▶ Exercise: When a line below contains the string "VASP", show that line.

Recorded data
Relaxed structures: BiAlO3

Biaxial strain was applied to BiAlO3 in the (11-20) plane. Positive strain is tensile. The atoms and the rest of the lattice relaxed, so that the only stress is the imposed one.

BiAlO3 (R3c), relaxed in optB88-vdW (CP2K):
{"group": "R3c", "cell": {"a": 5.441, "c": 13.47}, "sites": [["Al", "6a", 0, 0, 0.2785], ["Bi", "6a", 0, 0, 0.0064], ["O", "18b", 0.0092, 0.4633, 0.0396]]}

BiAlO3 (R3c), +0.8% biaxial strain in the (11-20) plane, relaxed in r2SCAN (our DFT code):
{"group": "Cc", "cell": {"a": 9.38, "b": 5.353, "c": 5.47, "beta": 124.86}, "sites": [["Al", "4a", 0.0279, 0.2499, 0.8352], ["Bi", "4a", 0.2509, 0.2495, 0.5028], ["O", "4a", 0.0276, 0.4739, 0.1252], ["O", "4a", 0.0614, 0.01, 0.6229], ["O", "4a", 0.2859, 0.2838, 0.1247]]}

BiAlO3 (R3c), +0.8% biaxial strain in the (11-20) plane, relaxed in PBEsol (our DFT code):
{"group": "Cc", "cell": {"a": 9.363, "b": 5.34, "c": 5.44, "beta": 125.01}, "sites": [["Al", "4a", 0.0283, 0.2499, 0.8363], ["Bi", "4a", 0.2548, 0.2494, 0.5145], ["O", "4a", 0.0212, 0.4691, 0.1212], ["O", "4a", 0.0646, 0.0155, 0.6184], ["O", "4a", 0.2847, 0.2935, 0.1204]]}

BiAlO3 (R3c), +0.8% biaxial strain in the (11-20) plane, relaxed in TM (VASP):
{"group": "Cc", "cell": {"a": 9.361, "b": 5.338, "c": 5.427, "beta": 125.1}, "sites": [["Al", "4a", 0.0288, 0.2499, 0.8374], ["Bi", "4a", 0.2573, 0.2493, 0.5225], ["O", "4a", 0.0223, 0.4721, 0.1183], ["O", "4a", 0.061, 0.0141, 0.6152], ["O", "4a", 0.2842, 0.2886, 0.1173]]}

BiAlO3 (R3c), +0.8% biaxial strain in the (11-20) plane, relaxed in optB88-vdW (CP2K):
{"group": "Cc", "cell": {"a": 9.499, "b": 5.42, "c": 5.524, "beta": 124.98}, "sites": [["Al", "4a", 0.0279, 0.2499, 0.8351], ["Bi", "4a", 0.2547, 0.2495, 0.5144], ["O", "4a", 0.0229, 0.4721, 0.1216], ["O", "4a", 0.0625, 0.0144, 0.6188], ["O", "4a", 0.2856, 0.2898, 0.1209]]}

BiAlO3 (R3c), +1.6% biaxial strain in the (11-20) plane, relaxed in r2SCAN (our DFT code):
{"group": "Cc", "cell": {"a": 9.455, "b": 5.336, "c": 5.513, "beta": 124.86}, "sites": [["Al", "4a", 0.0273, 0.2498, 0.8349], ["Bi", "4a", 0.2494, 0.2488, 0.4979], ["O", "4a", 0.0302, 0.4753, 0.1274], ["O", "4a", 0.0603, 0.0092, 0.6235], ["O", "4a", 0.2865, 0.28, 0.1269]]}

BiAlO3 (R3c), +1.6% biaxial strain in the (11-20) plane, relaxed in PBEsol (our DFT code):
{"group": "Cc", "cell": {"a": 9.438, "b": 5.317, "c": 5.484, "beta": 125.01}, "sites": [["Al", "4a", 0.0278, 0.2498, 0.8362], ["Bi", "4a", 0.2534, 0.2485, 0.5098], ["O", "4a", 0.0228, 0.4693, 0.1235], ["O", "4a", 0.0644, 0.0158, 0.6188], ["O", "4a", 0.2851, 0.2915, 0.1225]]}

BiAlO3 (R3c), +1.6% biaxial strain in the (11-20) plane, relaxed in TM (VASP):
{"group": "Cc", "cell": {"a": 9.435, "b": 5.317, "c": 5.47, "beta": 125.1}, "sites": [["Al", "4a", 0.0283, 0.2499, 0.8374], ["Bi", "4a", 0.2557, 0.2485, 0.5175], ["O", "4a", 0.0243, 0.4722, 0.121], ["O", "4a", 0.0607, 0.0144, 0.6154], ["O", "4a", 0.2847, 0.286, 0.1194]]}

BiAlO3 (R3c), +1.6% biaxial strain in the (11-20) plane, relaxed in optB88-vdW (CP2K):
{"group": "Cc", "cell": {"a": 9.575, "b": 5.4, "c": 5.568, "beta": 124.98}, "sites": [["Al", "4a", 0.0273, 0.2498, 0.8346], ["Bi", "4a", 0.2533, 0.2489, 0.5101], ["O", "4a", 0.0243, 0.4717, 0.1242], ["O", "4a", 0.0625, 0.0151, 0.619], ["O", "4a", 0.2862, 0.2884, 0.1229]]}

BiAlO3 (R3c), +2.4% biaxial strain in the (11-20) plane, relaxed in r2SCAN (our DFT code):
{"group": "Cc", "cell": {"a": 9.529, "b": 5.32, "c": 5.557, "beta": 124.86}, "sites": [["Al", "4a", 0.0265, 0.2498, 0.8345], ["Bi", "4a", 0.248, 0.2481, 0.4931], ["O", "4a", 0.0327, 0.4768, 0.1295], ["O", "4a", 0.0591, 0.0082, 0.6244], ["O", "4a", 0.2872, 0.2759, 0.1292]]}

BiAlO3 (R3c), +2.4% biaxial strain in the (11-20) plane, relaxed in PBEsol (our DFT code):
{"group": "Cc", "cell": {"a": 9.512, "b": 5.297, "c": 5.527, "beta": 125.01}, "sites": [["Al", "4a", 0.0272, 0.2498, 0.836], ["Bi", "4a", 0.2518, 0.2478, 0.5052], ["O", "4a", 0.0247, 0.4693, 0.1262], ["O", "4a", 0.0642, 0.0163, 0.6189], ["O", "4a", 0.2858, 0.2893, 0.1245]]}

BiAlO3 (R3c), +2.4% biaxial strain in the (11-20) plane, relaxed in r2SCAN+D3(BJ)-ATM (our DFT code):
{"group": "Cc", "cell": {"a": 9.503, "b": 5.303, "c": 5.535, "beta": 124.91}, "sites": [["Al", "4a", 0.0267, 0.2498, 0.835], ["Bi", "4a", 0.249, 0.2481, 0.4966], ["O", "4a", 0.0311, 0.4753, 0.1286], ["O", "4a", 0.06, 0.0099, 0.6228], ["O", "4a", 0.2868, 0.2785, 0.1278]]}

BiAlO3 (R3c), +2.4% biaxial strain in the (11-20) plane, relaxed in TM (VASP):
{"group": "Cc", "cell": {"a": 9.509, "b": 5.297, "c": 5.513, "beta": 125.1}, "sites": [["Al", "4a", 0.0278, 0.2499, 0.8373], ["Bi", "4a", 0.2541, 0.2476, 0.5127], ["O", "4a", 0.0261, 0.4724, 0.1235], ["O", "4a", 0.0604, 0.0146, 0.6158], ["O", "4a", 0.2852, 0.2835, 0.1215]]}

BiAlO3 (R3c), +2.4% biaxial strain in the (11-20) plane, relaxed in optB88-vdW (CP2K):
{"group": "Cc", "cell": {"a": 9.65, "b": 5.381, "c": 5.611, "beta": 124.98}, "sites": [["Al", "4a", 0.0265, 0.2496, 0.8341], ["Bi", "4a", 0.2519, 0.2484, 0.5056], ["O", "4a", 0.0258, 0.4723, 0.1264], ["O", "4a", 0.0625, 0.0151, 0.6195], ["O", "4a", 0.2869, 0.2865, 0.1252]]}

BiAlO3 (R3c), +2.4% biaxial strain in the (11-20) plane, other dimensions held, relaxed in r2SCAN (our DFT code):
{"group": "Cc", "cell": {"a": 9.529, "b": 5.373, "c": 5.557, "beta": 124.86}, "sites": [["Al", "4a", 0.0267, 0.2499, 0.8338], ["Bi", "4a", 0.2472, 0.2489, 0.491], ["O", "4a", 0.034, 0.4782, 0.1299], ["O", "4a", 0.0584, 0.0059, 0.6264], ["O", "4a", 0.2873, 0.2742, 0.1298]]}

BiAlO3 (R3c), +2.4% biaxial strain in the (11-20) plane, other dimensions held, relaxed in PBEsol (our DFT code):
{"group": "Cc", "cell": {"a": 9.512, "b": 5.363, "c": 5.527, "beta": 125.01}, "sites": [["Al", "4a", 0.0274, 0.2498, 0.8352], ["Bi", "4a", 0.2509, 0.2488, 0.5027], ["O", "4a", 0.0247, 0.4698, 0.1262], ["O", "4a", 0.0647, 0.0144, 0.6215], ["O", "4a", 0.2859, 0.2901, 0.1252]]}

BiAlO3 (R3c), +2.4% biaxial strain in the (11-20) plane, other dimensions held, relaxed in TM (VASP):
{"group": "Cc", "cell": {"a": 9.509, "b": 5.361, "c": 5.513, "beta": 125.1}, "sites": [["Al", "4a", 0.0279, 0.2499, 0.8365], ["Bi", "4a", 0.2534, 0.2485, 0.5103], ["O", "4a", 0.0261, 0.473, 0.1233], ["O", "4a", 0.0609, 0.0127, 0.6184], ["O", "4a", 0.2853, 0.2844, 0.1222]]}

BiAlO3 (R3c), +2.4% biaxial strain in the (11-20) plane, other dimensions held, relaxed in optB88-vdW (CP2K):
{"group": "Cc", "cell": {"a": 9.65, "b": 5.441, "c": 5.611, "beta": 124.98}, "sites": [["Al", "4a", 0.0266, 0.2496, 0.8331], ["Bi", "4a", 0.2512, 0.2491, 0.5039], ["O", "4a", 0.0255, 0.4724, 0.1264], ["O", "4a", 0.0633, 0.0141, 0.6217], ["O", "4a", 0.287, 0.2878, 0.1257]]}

▶ Solution to the problem:
BiAlO3 (R3c), +0.8% biaxial strain in the (11-20) plane, relaxed in TM (VASP):
BiAlO3 (R3c), +1.6% biaxial strain in the (11-20) plane, relaxed in TM (VASP):
BiAlO3 (R3c), +2.4% biaxial strain in the (11-20) plane, relaxed in TM (VASP):
BiAlO3 (R3c), +2.4% biaxial strain in the (11-20) plane, other dimensions held, relaxed in TM (VASP):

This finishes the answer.